What is expected> Below are the records; copy out every line that holds the word "charge".

Data listing>

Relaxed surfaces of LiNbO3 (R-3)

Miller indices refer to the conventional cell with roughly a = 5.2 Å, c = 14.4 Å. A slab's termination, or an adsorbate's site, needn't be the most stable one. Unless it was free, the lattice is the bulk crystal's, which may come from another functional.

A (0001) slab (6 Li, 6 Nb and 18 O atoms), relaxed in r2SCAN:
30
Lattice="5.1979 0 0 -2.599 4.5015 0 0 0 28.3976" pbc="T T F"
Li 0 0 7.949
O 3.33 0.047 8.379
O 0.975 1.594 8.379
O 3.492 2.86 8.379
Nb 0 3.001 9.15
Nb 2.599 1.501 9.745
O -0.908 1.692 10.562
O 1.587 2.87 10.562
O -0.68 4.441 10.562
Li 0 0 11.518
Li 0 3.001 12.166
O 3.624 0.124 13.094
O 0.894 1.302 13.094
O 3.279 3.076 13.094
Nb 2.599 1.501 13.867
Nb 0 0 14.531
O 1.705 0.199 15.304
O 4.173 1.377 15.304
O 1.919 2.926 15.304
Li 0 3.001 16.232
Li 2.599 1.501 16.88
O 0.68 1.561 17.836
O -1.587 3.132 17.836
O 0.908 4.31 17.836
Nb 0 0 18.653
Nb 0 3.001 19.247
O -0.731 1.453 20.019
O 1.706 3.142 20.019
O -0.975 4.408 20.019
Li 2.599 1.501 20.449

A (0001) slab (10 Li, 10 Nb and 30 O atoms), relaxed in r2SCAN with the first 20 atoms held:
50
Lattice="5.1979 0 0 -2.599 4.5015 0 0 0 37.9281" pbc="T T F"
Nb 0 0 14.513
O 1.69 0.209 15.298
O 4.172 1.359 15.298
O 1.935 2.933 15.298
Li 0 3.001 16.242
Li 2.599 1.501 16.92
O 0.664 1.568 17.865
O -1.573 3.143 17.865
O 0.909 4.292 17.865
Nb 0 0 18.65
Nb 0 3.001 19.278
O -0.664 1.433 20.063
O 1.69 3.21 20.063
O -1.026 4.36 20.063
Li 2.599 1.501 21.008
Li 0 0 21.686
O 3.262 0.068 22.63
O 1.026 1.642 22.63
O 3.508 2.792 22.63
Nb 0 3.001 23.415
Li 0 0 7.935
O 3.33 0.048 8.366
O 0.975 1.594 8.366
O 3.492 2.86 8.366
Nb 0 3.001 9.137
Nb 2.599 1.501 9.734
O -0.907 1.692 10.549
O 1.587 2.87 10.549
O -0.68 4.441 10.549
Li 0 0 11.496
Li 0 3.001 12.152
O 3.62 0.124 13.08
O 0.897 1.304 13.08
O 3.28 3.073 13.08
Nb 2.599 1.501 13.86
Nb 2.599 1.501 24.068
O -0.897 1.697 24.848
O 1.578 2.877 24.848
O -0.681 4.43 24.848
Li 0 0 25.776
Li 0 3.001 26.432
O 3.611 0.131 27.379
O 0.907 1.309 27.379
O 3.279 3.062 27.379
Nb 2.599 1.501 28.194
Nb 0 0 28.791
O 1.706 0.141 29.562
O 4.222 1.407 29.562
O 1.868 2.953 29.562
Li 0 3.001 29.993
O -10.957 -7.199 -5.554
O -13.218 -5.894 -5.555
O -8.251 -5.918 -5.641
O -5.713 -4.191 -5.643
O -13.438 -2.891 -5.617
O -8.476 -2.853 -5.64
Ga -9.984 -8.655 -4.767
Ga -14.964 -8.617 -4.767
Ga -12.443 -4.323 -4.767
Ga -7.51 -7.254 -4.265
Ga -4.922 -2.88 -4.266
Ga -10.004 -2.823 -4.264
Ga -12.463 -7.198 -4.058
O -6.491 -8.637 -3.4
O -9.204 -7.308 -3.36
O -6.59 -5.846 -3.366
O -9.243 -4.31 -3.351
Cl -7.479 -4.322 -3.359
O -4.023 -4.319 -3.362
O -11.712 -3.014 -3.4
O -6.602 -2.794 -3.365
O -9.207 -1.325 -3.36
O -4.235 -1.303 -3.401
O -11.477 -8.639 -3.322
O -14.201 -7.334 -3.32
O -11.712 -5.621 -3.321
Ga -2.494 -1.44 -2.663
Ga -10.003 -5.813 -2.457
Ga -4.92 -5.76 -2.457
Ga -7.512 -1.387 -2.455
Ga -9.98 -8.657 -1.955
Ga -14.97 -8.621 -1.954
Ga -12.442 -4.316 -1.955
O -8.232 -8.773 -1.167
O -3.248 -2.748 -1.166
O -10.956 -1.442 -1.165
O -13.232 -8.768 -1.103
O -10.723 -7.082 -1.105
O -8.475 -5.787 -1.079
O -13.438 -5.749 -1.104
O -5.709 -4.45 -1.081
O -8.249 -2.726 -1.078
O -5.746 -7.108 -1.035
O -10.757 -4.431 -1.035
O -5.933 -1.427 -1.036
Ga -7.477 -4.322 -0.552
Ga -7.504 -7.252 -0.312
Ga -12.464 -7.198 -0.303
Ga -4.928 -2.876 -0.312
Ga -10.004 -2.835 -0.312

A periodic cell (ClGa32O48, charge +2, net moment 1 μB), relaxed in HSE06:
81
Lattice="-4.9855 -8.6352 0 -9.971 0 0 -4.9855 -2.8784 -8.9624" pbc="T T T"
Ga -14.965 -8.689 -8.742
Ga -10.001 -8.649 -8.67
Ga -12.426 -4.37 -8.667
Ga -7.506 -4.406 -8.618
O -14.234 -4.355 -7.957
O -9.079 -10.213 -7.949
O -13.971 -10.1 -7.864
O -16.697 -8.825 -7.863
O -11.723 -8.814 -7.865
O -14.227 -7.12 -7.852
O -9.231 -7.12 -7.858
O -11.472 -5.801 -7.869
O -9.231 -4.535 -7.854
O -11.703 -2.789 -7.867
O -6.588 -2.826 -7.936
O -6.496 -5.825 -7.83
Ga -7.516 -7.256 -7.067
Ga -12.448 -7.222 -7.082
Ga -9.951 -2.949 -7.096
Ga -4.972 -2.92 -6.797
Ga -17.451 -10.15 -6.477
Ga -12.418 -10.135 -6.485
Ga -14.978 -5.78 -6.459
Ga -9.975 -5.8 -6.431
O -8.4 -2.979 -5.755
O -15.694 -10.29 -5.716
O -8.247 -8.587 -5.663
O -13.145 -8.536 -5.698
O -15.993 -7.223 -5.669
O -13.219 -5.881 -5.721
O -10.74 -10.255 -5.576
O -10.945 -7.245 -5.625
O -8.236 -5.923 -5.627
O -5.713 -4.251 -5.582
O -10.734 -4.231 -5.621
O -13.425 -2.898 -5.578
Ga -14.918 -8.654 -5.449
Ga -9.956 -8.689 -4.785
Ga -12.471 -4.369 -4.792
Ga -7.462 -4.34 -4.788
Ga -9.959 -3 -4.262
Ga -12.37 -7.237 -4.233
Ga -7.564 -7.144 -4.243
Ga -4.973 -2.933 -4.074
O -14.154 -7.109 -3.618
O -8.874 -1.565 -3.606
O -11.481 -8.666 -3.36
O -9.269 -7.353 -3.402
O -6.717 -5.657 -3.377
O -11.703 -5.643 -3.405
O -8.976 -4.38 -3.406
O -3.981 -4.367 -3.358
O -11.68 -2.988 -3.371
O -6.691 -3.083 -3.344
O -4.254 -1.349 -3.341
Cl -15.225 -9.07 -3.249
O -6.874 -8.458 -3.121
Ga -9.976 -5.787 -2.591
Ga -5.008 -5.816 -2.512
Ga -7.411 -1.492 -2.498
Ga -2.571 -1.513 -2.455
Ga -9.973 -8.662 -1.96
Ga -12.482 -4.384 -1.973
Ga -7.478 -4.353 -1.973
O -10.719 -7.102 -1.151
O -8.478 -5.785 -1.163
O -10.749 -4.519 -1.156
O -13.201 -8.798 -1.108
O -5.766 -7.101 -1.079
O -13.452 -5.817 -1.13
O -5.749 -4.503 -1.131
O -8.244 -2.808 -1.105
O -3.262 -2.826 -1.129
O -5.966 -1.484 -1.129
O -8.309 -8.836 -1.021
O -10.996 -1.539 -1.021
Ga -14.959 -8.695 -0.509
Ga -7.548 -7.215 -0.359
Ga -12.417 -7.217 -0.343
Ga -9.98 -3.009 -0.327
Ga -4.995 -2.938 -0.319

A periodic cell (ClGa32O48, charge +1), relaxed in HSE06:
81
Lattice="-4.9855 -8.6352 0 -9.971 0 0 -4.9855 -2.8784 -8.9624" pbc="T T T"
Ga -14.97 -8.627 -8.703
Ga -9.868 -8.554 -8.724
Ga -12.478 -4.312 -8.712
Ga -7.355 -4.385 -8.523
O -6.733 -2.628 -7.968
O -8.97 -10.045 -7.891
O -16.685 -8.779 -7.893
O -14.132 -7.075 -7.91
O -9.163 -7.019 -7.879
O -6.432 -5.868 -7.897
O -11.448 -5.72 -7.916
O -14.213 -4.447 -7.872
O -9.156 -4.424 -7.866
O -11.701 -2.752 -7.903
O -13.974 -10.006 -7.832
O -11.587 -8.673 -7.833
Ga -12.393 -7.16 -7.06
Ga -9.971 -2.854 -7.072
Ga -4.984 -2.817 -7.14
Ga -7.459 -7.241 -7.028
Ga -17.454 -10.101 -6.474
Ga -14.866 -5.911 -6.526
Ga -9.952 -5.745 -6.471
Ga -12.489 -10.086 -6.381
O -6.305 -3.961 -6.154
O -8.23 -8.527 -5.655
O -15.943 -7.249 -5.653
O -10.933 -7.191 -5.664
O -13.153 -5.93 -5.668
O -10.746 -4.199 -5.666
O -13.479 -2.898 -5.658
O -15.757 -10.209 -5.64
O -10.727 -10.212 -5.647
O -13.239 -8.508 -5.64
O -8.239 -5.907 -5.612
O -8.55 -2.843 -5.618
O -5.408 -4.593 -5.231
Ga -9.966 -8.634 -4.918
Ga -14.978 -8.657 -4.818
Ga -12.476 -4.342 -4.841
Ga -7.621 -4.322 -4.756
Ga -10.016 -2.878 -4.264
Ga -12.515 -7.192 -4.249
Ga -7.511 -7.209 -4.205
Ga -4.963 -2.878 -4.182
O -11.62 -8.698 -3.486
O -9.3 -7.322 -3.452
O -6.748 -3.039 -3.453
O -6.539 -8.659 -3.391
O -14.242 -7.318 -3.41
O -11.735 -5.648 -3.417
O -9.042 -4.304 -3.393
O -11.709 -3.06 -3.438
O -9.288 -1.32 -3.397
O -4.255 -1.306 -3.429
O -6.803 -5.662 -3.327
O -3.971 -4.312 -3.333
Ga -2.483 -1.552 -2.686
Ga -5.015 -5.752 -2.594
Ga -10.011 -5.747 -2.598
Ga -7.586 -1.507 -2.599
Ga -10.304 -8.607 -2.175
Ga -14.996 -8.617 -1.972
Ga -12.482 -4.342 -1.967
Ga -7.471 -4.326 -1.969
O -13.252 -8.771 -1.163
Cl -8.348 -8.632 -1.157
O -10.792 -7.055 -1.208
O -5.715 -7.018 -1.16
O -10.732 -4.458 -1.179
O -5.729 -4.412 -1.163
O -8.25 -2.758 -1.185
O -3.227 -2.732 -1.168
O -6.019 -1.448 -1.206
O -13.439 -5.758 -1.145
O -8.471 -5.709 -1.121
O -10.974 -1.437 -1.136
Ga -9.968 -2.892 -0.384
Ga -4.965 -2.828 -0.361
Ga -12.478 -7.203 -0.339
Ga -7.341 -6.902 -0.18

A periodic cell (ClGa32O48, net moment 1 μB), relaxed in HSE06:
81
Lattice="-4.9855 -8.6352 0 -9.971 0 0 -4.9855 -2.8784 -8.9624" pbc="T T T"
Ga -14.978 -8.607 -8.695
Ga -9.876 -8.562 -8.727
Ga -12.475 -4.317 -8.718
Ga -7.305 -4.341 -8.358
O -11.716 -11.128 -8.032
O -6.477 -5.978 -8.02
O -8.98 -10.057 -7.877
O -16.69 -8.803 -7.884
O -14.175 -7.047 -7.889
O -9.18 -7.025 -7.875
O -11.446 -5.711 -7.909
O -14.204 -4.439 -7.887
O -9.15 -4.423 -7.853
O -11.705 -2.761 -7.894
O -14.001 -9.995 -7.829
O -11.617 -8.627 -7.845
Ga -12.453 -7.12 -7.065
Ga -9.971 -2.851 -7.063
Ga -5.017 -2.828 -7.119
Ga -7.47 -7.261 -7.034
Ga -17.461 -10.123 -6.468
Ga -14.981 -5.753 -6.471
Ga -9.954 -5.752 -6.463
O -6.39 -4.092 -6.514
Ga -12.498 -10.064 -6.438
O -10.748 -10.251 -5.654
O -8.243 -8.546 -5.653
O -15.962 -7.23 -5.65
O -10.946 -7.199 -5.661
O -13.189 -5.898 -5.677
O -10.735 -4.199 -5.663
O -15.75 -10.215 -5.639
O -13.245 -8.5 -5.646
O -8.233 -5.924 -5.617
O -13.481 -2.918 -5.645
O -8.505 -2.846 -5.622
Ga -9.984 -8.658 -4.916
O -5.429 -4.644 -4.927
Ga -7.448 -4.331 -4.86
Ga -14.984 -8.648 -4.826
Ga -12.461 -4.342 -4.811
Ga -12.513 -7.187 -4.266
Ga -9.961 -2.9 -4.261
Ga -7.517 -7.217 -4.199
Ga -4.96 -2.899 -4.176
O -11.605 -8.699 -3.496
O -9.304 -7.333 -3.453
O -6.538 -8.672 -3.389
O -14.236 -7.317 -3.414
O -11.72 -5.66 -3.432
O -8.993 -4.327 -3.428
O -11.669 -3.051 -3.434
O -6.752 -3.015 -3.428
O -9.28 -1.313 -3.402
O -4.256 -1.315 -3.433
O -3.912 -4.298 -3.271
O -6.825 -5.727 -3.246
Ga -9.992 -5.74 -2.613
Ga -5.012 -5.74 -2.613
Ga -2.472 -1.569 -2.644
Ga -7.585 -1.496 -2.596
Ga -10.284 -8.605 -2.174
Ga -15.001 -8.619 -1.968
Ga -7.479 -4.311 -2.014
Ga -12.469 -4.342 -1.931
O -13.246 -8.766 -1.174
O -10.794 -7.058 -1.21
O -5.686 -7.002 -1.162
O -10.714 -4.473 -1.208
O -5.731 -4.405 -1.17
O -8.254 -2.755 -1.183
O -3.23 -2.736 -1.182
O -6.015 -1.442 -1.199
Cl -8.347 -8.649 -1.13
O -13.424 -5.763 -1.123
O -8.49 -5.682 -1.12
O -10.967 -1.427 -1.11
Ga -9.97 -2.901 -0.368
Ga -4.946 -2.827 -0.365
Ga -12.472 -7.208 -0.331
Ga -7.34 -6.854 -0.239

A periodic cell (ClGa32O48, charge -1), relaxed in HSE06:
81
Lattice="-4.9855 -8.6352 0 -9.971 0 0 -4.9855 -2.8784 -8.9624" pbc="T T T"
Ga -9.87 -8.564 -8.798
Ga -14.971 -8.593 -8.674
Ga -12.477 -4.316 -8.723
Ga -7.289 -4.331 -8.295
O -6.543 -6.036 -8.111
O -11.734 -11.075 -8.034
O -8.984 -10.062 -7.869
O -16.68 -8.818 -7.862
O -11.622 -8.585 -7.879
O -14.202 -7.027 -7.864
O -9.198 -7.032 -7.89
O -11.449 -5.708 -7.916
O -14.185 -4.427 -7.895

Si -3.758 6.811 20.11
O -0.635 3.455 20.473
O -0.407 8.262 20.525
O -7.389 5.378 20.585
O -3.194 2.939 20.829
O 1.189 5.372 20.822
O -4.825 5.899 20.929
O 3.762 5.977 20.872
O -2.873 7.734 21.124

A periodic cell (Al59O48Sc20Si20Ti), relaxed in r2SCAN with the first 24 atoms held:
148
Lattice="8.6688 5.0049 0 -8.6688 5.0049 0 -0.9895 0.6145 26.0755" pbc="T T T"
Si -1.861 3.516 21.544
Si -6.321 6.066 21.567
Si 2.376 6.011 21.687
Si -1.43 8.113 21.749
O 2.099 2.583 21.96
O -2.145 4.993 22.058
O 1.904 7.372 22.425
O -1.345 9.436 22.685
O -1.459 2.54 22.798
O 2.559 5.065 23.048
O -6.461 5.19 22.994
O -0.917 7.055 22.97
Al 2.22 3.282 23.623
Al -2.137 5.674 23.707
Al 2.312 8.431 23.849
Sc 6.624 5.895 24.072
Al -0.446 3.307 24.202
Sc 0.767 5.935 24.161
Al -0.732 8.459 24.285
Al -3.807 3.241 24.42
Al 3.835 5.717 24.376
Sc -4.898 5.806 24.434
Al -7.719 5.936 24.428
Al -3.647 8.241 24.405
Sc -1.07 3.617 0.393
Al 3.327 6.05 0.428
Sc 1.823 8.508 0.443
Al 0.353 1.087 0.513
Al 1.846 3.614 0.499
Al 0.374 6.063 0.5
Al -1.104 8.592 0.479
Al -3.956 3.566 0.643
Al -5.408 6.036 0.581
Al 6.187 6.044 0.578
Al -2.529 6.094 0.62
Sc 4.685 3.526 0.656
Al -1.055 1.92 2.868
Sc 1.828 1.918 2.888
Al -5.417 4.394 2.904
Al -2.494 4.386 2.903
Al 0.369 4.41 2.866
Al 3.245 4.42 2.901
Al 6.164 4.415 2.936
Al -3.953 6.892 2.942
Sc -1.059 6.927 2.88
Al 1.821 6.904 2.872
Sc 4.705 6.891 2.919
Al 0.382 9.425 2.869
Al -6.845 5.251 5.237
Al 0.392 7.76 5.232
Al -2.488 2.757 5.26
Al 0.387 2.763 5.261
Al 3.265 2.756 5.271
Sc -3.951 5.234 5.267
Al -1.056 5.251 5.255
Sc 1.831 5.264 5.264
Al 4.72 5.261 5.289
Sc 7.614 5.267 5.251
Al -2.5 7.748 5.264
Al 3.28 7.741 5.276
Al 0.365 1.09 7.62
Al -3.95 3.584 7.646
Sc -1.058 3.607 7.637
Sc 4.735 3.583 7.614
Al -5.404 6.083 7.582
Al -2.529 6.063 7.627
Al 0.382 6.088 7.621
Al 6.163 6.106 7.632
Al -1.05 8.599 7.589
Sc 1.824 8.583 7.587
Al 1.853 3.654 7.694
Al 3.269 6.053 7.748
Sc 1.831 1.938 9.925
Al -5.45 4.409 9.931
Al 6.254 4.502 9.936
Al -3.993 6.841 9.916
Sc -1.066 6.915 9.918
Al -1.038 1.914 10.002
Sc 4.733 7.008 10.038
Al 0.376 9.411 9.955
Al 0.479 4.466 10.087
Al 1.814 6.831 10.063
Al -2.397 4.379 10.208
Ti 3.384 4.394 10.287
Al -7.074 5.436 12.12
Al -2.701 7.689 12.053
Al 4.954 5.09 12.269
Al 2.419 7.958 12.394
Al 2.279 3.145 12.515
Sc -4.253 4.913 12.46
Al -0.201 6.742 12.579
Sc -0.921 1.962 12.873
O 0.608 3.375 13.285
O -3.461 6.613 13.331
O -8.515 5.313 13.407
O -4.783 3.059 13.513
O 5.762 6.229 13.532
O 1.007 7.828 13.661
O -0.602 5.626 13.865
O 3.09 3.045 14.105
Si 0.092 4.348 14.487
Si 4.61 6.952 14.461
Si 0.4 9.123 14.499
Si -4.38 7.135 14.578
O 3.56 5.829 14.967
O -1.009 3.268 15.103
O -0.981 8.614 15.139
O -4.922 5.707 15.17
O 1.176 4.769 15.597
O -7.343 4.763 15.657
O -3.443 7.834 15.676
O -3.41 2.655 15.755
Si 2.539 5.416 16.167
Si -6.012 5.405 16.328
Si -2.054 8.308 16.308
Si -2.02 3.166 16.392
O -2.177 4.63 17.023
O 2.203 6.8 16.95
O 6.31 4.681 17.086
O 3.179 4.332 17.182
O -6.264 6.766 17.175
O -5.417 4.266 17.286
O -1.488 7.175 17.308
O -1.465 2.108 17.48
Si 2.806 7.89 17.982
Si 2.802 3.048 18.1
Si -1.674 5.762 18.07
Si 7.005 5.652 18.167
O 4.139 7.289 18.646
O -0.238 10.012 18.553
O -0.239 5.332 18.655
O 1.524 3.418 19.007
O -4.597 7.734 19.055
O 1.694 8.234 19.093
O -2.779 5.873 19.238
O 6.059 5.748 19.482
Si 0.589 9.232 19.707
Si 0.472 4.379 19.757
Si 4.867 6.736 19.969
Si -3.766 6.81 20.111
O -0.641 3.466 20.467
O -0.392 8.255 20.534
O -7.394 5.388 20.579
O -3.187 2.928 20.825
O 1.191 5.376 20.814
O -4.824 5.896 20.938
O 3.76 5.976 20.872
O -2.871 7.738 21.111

Your response>
A periodic cell (ClGa32O48, charge +2, net moment 1 μB), relaxed in HSE06:
A periodic cell (ClGa32O48, charge +1), relaxed in HSE06:
A periodic cell (ClGa32O48, charge -1), relaxed in HSE06:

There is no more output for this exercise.